The similarity metric can be used to match the selected portion of
the updated version of the file with a set of one or more most
similar blocks from the original version of the file, For example,
a given similarity metric can comprise a correlation measure, a
distance measure (e.g., Euclidean, Manhattan, Mahalanobis or the
like), or a similar measure for determining a similarity or
difference between two data sets.
[0016] In another example, the original version of the file can be
represented by an incomplete dictionary, referred to herein as a
sparse dictionary. For example, instead of a dictionary hash
representing each byte of the original version of the file, the
sparse dictionary can represent every r.sup.th byte of the original
file, reducing the size of the dictionary by a factor of r (where r
is a positive integer greater than one (r>1)). The selected
portion of the updated version of the file can be matched to a
portion of the original file that is represented by one of the
dictionary hashes in the sparse dictionary as part of the encoding
process. The matching can be done by employing a similarity metric,
such as described herein.
[0017] At 56, at least one dictionary entry in a dictionary
associated with the differential encoding is created according to
the matched portions of the original version of the file. For
instance, where the sparse dictionary is used, one or more
dictionary entries can be added in the dictionary to represent
portions of the original file near portions that that have been
matched to the selected portion of the updated version of the file.
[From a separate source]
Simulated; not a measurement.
{"subject": "a clean grain boundary", "material": "RuAl (CsCl type)", "boundary": "Σ41 (540)[001] symmetric tilt boundary", "method": "Plane-wave PAW DFT in our DFT code, at 0 K, without vibrations or spin–orbit coupling. The cell is a periodic bicrystal of 140 atoms, with two equivalent boundaries about 17 Å apart. r²SCAN relaxed its atoms (to 0.01 eV/Å, from a shaken start in place of the program's test for saddles) and its third vector, with the other two held at r²SCAN's bulk lattice. The boundary's energy is the bicrystal's excess over the perfect crystal, on the same k-points in the plane. The work of separation is the energy to part one boundary into two faces in the same repeat, so it has no plastic work and no larger reconstruction. The faces are as the cut leaves them, and may keep part of the boundary. r²SCAN relaxed the faces on a coarser mesh, and their energy is on the bicrystal's. The values in PBEsol and RPBE are single points on r²SCAN's structures, scaled evenly to each method's own bulk volume. The bicrystal's mesh has 64 k-points, a Gaussian smearing of 0.15 eV is extrapolated to none, and the smooth cutoff's middle is 450 eV in r²SCAN, 450 eV in PBEsol and 450 eV in RPBE. The search for lower electronic states was on for these energies.", "search": "Potentials only proposed the structures. 5,570 trials, many with annealing, varied the grains' slide and the boundary's number of atoms, in one coincidence cell alone, at the crystal's own composition. Most ran on the learned potential NEP89, and the learned potential PET-MAD ranked the best. The first two searches, which were independent, did not end on the same energy. r²SCAN relaxed 4 candidates, and this is the lowest that ended soundly, or the simplest within 0.003 J/m² plus 0.7% of it. The cut is the weakest that the potential found among 97 flat and wavy ones, with the two weakest compared in r²SCAN.", "lab_check": "Our energies of conducting compounds' boundaries have no lab check, as we found no usable measurement.", "our_tests": "These are of samples from all our crystals. Of 62 boundaries searched again, about three times as long and from other seeds, 4 fell by 3 to 5% in energy and no other by over 1%. In 30, grains 1.7 times as thick changed the energy by 1.3% on average (at most 6.5%), and the excess volume by 0.03 Å (10% of its mean). In 11 others, chosen for their strained grains, grains 1.8 times as thick raised r²SCAN's energy by 2 to 15%. Relaxing 13 again, with no symmetry and the program's own tolerances and test for saddles, left 12 within 0.5%, while one grain of the other transformed. On six, VASP's r²SCAN was within 3% of our DFT code's in the work of separation, and in the energy within 4%, or 0.003 J/m² for a twin of 0.02.", "doubts": ["Some of these results are doubtful; see the notes after them."], "geometry": {"relation": "The upper grain is the lower one turned by 180° about the boundary's normal.", "disorientation_deg": 12.7, "lower_grain's_directions": {"x": "[001]", "y": "[4-50]"}, "r²SCAN_lattice_constants_A": [2.983, 2.983, 2.983], "in_series": ["symmetric tilt about [001], at 77.3° (the tilt angle, which is 0° on (100))"]}, "boundary_energy_J_m2": {"r²SCAN": 1.415, "PBEsol": 1.401, "RPBE": 1.254}, "work_of_separation_J_m2": {"r²SCAN": 3.7, "PBEsol": 3.96, "RPBE": 3.13}, "agreement": "The methods agree on the sign of the boundary's energy, and span 11% of r²SCAN's value. The methods agree on the sign of the work of separation, and span 22% of r²SCAN's value.", "r²SCAN_form": {"about": "A bond joins unlike atoms within 3.23 Å, so any between like atoms go uncounted. An atom is disturbed if its nearest shells, of twelve or more atoms, lie, as a root mean square, over a tenth of the shortest bond from their places in either grain. A hole's radius is the distance from its middle to the nearest nucleus. Counts are for one boundary.", "excess_volume_A3_per_A2": 0.26, "repeat_in_coincidence_cells": 1, "repeat's_area_A2": 57.0, "the_boundary's_plane_is": "no mirror or glide plane", "disturbed_atoms_per_nm2": 24.6, "net_bonds_missing_per_nm2": 10.5, "bonds_cut_in_separation_per_nm2": 24.6, "shortest_distances_A": {"bicrystal": {"Al–Al": 2.71, "Al–Ru": 2.42, "Ru–Ru": 2.35}, "bulk": {"Al–Al": 2.98, "Al–Ru": 2.58, "Ru–Ru": 2.98}}, "roomiest_hole's_radius_A": {"bicrystal": 2.27, "bulk": 1.67}}, "r²SCAN_sites": {"about": "The 12 most disturbed of the boundary's unlike sites, and then the bulk's.", "columns": ["element", "height_over_the_boundary_A", "in_each_repeat", "bonds", "shortest_bond_A", "mean_bond_A", "voronoi_volume_A3", "bader_charge_e", "moment_muB"], "rows": [["Ru", -1.08, 1, 6, 2.6, 2.7, 14.3, -1.3, 0.32], ["Ru", 1.24, 1, 6, 2.54, 2.66, 14.9, -1.46, 0.14], ["Al", 1.86, 1, 6, 2.51, 2.53, 14.7, 1.96, 0.0], ["Al", -1.25, 1, 6, 2.55, 2.59, 15.9, 1.86, 0.0], ["Al", 0.25, 1, 6, 2.42, 2.45, 13.1, 2.09, 0.0], ["Al", 0.53, 1, 8, 2.59, 2.73, 15.8, 1.81, 0.0], ["Al", -3.21, 1, 8, 2.49, 2.57, 12.9, 2.1, 0.0], ["Ru", -2.37, 1, 6, 2.61, 2.66, 15.2, -1.35, 0.43], ["Ru", -1.61, 1, 8, 2.42, 2.56, 13.1, -2.41, 0.0], ["Ru", 2.13, 1, 8, 2.42, 2.53, 12.8, -2.51, 0.0], ["Ru", 0.21, 1, 8, 2.59, 2.65, 14.5, -2.04, 0.0], ["Ru", 0.23, 1, 8, 2.5, 2.54, 12.6, -2.27, 0.0], ["Ru", "bulk", null, 8, 2.58, 2.58, 13.3, -2.12, 0.0], ["Al", "bulk", null, 8, 2.58, 2.58, 13.3, 2.12, 0.0]]}, "r²SCAN_other_forms": [{"repeat_in_coincidence_cells": 1, "boundary_energy_J_m2": 1.437, "excess_volume_A3_per_A2": 0.22}, {"repeat_in_coincidence_cells": 1, "boundary_energy_J_m2": 1.486, "excess_volume_A3_per_A2": 0.26}], "r²SCAN_structure": {"about": "The relaxed bicrystal, in Cartesian Å. One boundary lies at z = 16.56, and the other at about 0.", "cell": [[2.983, 0.0, 0.0], [0.0, 19.101, 0.0], [0.0, 0.0, 33.122]], "atoms": ["Ru 1.49 7.23 0.21", "Al 0.00 5.08 0.22", "Ru 1.49 2.93 0.22", "Ru 1.49 17.86 0.23", "Al 0.00 0.86 0.24", "Al 0.00 15.86 0.25", "Al 0.00 9.32 0.53", "Ru 1.49 11.58 1.24", "Al 0.00 13.54 1.86", "Ru 1.49 15.58 2.13", "Al 0.00 17.73 2.28", "Ru 1.49 0.73 2.32", "Al 0.00 2.86 2.34", "Ru 1.49 4.97 2.37", "Al 0.00 7.07 2.47", "Ru 1.49 9.17 2.76", "Al 0.00 11.19 3.39", "Ru 1.49 13.25 3.85", "Al 0.00 15.36 4.17", "Ru 1.49 17.49 4.30", "Al 0.00 0.52 4.39", "Ru 1.49 2.65 4.45", "Al 0.00 4.76 4.53", "Ru 1.49 6.84 4.70", "Al 0.00 8.88 4.96", "Ru 1.49 10.94 5.49", "Al 0.00 13.03 5.92", "Ru 1.49 15.14 6.19", "Al 0.00 17.26 6.35", "Ru 1.49 0.29 6.45", "Al 0.00 2.42 6.54", "Ru 1.49 4.53 6.67", "Al 0.00 6.61 6.86", "Ru 1.49 8.68 7.16", "Al 0.00 10.75 7.63", "Ru 1.49 12.81 7.99", "Al 0.00 14.91 8.26", "Ru 1.49 17.02 8.41", "Al 0.00 0.05 8.52", "Ru 1.49 2.18 8.63", "Al 0.00 4.29 8.77", "Ru 1.49 6.38 9.02", "Al 0.00 8.45 9.26", "Ru 1.49 10.52 9.76", "Al 0.00 12.59 10.14", "Ru 1.49 14.67 10.34", "Al 0.00 16.78 10.48", "Ru 1.49 18.91 10.59", "Al 0.00 1.94 10.69", "Ru 1.49 4.07 10.87", "Al 0.00 6.15 11.12", "Ru 1.49 8.26 11.38", "Al 0.00 10.32 11.95", "Ru 1.49 12.33 12.29", "Al 0.00 14.43 12.48", "Ru 1.49 16.54 12.57", "Al 0.00 18.67 12.64", "Ru 1.49 1.71 12.74", "Al 0.00 3.83 12.90", "Ru 1.49 5.93 13.25", "Al 0.00 7.95 13.35", "Ru 1.49 9.99 14.19", "Al 0.00 12.10 14.55", "Ru 1.49 14.19 14.62", "Al 0.00 16.31 14.68", "Ru 1.49 18.44 14.71", "Al 0.00 1.48 14.75", "Ru 1.49 3.67 14.95", "Al 0.00 5.77 15.31", "Ru 1.49 7.93 15.48", "Ru 1.49 11.87 16.77", "Al 0.00 14.02 16.78", "Ru 1.49 16.17 16.78", "Ru 1.49 1.24 16.79", "Al 0.00 18.25 16.80", "Al 0.00 3.24 16.81", "Al 0.00 9.78 17.09", "Ru 1.49 7.53 17.80", "Al 0.00 5.56 18.42", "Ru 1.49 3.52 18.70", "Al 0.00 1.37 18.84", "Ru 1.49 18.37 18.88", "Al 0.00 16.24 18.90", "Ru 1.49 14.13 18.93", "Al 0.00 12.03 19.03", "Ru 1.49 9.93 19.32", "Al 0.00 7.91 19.95", "Ru 1.49 5.85 20.41", "Al 0.00 3.74 20.73", "Ru 1.49 1.61 20.86", "Al 0.00 18.58 20.95", "Ru 1.49 16.45 21.01", "Al 0.00 14.34 21.09", "Ru 1.49 12.26 21.26", "Al 0.00 10.22 21.52", "Ru 1.49 8.16 22.05", "Al 0.00 6.07 22.48", "Ru 1.49 3.97 22.75", "Al 0.00 1.84 22.91", "Ru 1.49 18.81 23.01", "Al 0.00 16.68 23.11", "Ru 1.49 14.57 23.23", "Al 0.00 12.49 23.42", "Ru 1.49 10.42 23.72", "Al 0.00 8.35 24.19", "Ru 1.49 6.29 24.56", "Al 0.00 4.20 24.82", "Ru 1.49 2.08 24.97", "Al 0.00 19.05 25.08", "Ru 1.49 16.92 25.19", "Al 0.00 14.81 25.34", "Ru 1.49 12.72 25.58", "Al 0.00 10.65 25.82", "Ru 1.49 8.58 26.32", "Al 0.00 6.51 26.70", "Ru 1.49 4.43 26.90", "Al 0.00 2.32 27.05", "Ru 1.49 0.19 27.15", "Al 0.00 17.16 27.25", "Ru 1.49 15.03 27.43", "Al 0.00 12.95 27.68", "Ru 1.49 10.84 27.94", "Al 0.00 8.78 28.51", "Ru 1.49 6.77 28.86", "Al 0.00 4.67 29.04", "Ru 1.49 2.56 29.13", "Al 0.00 0.43 29.21", "Ru 1.49 17.39 29.31", "Al 0.00 15.27 29.46", "Ru 1.49 13.17 29.81", "Al 0.00 11.15 29.92", "Ru 1.49 9.11 30.75", "Al 0.00 7.00 31.11", "Ru 1.49 4.91 31.18", "Al 0.00 2.79 31.24", "Ru 1.49 0.66 31.27", "Al 0.00 17.62 31.31", "Ru 1.49 15.43 31.52", "Al 0.00 13.33 31.87", "Ru 1.49 11.17 32.04"]}, "notes_on_the_results": {"doubts": ["Few or none of the search's random starts led straight to this form, so a lower one may well exist.", "The grains are distorted even in their middles (an atom's neighbours lie up to 0.18 Å from their places), so the two boundaries interact. In our tests that often left such an energy a few per cent too low, and at most 15%.", "In r²SCAN the bicrystal is spin-polarised.", "In r²SCAN and RPBE the cleaved cell is spin-polarised."]}, "run_times": ["search for the boundary's low forms, on the learned potential NEP89 (in LAMMPS) and the learned potential PET-MAD, 4 runs: 1,330 to 1,781 s each on 16 vCPUs (AMD EPYC).", "r²SCAN relaxation of the bulk, in our DFT code (2 atoms): 21 s on 16 vCPUs (AMD EPYC).", "r²SCAN relaxation of one form of the boundary, with single points of it and of the perfect crystal, in our DFT code, 2 runs (136 to 140 atoms): 255 to 348 s each on 32 vCPUs (AMD EPYC).", "r²SCAN relaxation of one form of the boundary, with single points of it and of the perfect crystal, in our DFT code, 2 runs (128 atoms): 456 to 671 s each on 16 vCPUs (AMD EPYC, Intel Xeon).", "r²SCAN single points of the bicrystal and the perfect crystal, in our DFT code, 3 runs (128 to 140 atoms): 1,355 to 3,054 s each on 32 vCPUs (AMD EPYC).", "search for the weakest cut, on the learned potential PET-MAD (140 atoms): 151 s on 16 vCPUs (AMD EPYC).", "r²SCAN relaxation and single point of the cleaved cell, in our DFT code, 2 runs (140 atoms): 4,349 to 4,912 s each on 32 vCPUs (AMD EPYC).", "PBEsol relaxation of the bulk, in our DFT code (2 atoms): 11 s on 16 vCPUs (AMD EPYC).", "PBEsol single points of the bicrystal and the perfect crystal, in our DFT code (140 atoms): 533 s on 32 vCPUs (AMD EPYC).", "PBEsol single point of the cleaved cell, in our DFT code (140 atoms): 278 s on 32 vCPUs (AMD EPYC).", "RPBE relaxation of the bulk, in our DFT code (2 atoms): 16 s on 16 vCPUs (AMD EPYC).", "RPBE single points of the bicrystal and the perfect crystal, in our DFT code (140 atoms): 560 s on 32 vCPUs (AMD EPYC).", "RPBE single point of the cleaved cell, in our DFT code (140 atoms): 665 s on 32 vCPUs (Intel Xeon)."]}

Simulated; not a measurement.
{"material": "Mo in Ir at 600 K", "family": "solutes at the grain boundaries of liners, plugs and other chip metals", "design": {"metal": "Ir", "solute": "Mo", "kelvin": 600}, "subject": "A solute's segregation to high-angle grain boundaries of a metal", "method": "The DFT code: r²SCAN with PAW at 420 eV and Gaussian smearing of 0.2 eV, extrapolated to none, with spin where the host is Co, and a starting spin on solutes that may keep one. One solute lies in a crystal of 96 to 128 atoms, or at one of three high-angle boundaries in a periodic bicrystal of 80 to 112. The learned potential PET-OMat (or PET-MAD, for Ti, and for O and F in Co, Mo and W) picks up to four sites at each, and DFT relaxes them. The boundaries' widths, the harmonic vibrations and the thermal expansion come from such a potential. White and Coghlan's isotherm combines the sites. Each energy is corrected, from DFT's stress, for the strain that the cell would release if the grain could swell or the boundary widen. The boundary's stiffness is the potential's.", "check_against_measurements": {"summary": "No usable free energy of one solute was found measured in any of these metals, so the checks are on others. On fourteen pairs in Cu, Ni, Al, Pt and Nb, the change between two solutes was 0.28 eV off, against 0.46 for predicting no change, and on ten in Fe it was 0.55 against 0.35, mostly since P and S were 1.1 and 0.7 eV too strong, with nearly every large change in the right direction. The measured values were about 0.6 of ours, so the error grows with the strength. Four pairs in hcp metals were checked, which is too few for a verdict. Ca and Y in Mg (−0.37 and −0.25 eV) were near the −0.32 and −0.27 that we derived from single boundaries' profiles (Mouhib 2024, whose own value from the peak is about −0.16, and Robson 2016). Co and Cr in Zr were too strong by 1.2 and 0.5 eV, against tracer diffusion's −0.07 and 0 (Corvalán Moya 2007), and the cause is unchecked. In an as-grown Ru film, which needn't be at equilibrium, one impurity that segregates in our calculation wasn't enriched at the boundaries (Wang and co-workers). Nothing checks the deepest site or the added volume, and the clean boundaries' energies, which the reports print, failed a check against hot metals, by threefold in W and Mo.", "properties": {"free energy of segregation to the boundaries": {"bar": "unchecked", "least_change_taken_as_resolved": "0.7 eV"}}, "failed": {"a clean boundary's energy": "an error in a change of 0.60 in the logarithm, against a bar of 0.30 and 0.50 for predicting no change"}}, "limits": "Three ordered boundaries stand for a polycrystal's. The sites fill independently, so solutes neither attract nor repel one another, beyond their own images 5 to 10 Å away. Whether the solute would dissolve or precipitate isn't tested. A site is set aside if the boundary rebuilds around it and stays so without the solute. In the small cell one grain can slide about 1 Å towards a solute. Such sites are kept, and their number is rough. A solute with no preference comes out near −0.05 eV, since the sites that are counted can make several monolayers. The boundaries in Ti, hcp Co and Au include twins or other boundaries of low energy, since some that are more general rebuild in the potential. r²SCAN in the DFT code gives hcp Co a fault of −75 mJ/m², against a measured 27 (Korner 1983), and magnetises Pd, which is held nonmagnetic here. The causes are unchecked. A solute with spin starts from one state in each cell, and no lower one is sought. In test cells of non-magnetic metals, of which only Cu's had a grain boundary, other starts lowered none by more than 0.13 eV, except Co in Au (0.7 eV). At the twist boundaries of Ti and hcp Co, the k-mesh lacks some of the cell's symmetry along its long axis, which the DFT code may warn of. The effect wasn't measured.", "values": [{"property": "volume that one dissolved atom adds", "value": 0.949, "unit": "Å³"}, {"property": "free energy of segregation to the boundaries", "value": -0.175, "unit": "eV"}, {"property": "segregation energy at the deepest site that was calculated", "value": -0.265, "unit":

By "near," it is meant that the added one or more entries can
represent portions of the original file that are proximate to the
matched portions in a sequential listing of the file. For example,
an entry that is near a matched entry can have a starting byte that
is a predetermined number of bytes (e.g., one or more bytes) from
the starting byte associated with the matched entry or a
predetermined number of bytes from a last byte of the matched
material.
[0018] For an example in which the original version of the file is
divided into blocks, a complete dictionary can be generated for
each of the one or more blocks that is determined to be most
similar to the selected portion of the updated version of the file,
and a differential encoding process can be performed for the
selected portion using data from those similar blocks. It will be
appreciated that the two example implementations are not mutually
exclusive, and that the differential encoding on the selected
portion of the updated portion of the file can utilize a sparse
dictionary as described herein.
[0019] FIG, 3 is a functional block diagram illustrating a second
example of a system 100 for compressing an update to a data file.
In the example of FIG. 3, the various functional blocks can be
stored as executable instructions on a non-transitory computer
readable medium. It will be appreciated, however, that one or more
of the illustrated functional blocks could be implemented as
dedicated hardware or as a combination of software and dedicated
hardware.
[0020] The system 100 is configured to compare an original version
of a file 102 to an updated version of the file 104 to produce a
compressed update for transmission to a mobile device via a
differential encoding process. The system 100 is configured to
analyze a large file as a plurality of blocks and compress each
block separately to ease the memory demands of the dictionary
creation process. The system identifies blocks in an original
version of the file that resemble a given block in the updated
version. Once appropriate blocks are identified, a differential
encoding process can be performed for each block in the updated
version.
[0021] As the system 100 is configured to provide a differential
encoding in conditions in which memory may be limited, in one
example implementation, the blocks formed from each file can be
sized such that the necessary statistics, given the selected block
size, can be stored in memory. It will be appreciated, however,
that a predetermined size can be used for the blocks.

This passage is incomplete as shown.